** REQUIRED WORK **
Starting at the line that contains "phonon = 688" and ending at the line that contains "phonon = 1234", the lines below are to be given again exactly, with nothing added.

+++ DATASET RECORDS +++

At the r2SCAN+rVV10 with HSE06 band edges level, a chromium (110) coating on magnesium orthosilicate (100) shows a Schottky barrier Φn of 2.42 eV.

+++
+++ DATASET RECORDS +++

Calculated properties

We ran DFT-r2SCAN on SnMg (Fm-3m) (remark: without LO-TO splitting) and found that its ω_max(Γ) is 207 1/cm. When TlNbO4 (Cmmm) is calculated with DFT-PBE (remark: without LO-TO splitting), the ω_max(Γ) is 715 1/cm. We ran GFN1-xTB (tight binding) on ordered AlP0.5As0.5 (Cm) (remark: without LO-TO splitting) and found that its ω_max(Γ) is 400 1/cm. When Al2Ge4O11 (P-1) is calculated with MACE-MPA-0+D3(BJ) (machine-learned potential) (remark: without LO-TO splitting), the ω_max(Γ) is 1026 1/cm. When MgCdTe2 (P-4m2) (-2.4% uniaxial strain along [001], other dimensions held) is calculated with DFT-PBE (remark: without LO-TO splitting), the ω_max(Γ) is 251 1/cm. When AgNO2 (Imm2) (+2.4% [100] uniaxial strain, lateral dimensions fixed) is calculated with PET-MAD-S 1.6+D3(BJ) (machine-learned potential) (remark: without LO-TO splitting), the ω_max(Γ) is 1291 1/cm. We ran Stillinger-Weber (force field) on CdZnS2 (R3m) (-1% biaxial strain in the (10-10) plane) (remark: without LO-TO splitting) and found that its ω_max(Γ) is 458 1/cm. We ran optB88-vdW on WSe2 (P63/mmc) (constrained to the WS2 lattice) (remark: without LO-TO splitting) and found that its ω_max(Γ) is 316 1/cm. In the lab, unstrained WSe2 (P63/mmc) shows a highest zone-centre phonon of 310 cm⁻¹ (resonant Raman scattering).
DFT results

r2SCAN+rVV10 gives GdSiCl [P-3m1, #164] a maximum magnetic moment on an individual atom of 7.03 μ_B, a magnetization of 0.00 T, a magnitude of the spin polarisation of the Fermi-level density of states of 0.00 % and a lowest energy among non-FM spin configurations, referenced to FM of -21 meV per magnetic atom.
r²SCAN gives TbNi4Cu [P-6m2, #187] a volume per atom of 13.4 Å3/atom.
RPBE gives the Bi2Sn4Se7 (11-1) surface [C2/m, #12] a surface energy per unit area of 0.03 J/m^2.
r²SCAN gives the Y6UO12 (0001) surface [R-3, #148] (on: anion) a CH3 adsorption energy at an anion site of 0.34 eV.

+++
+++ DATASET RECORDS +++

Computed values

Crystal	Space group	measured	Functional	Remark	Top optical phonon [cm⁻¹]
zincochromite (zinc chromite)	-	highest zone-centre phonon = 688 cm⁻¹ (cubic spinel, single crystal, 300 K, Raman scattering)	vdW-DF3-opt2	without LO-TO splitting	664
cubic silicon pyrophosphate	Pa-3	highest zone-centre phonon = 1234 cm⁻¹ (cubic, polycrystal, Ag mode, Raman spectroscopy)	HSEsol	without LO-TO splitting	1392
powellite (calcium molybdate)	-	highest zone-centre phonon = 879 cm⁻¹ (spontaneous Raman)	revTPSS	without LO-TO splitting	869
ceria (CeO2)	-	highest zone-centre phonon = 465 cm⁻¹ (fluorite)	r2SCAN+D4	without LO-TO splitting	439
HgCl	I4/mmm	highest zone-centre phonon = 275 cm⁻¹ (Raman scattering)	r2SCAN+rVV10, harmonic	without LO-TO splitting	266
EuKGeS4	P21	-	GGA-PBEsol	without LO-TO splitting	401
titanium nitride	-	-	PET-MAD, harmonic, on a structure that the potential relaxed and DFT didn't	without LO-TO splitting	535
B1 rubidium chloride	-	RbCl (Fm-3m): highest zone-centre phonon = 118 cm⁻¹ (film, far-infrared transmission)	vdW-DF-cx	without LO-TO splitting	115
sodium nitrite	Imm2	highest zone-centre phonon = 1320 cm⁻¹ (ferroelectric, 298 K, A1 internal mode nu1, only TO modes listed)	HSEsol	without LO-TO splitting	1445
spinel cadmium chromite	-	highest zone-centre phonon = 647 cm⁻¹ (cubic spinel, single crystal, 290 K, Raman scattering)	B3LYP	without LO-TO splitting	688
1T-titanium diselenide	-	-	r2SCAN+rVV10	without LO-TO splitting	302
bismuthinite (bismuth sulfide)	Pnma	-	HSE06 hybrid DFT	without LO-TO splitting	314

+++

** RESPONSE TO THIS TASK **
zincochromite (zinc chromite)	-	highest zone-centre phonon = 688 cm⁻¹ (cubic spinel, single crystal, 300 K, Raman scattering)	vdW-DF3-opt2	without LO-TO splitting	664
cubic silicon pyrophosphate	Pa-3	highest zone-centre phonon = 1234 cm⁻¹ (cubic, polycrystal, Ag mode, Raman spectroscopy)	HSEsol	without LO-TO splitting	1392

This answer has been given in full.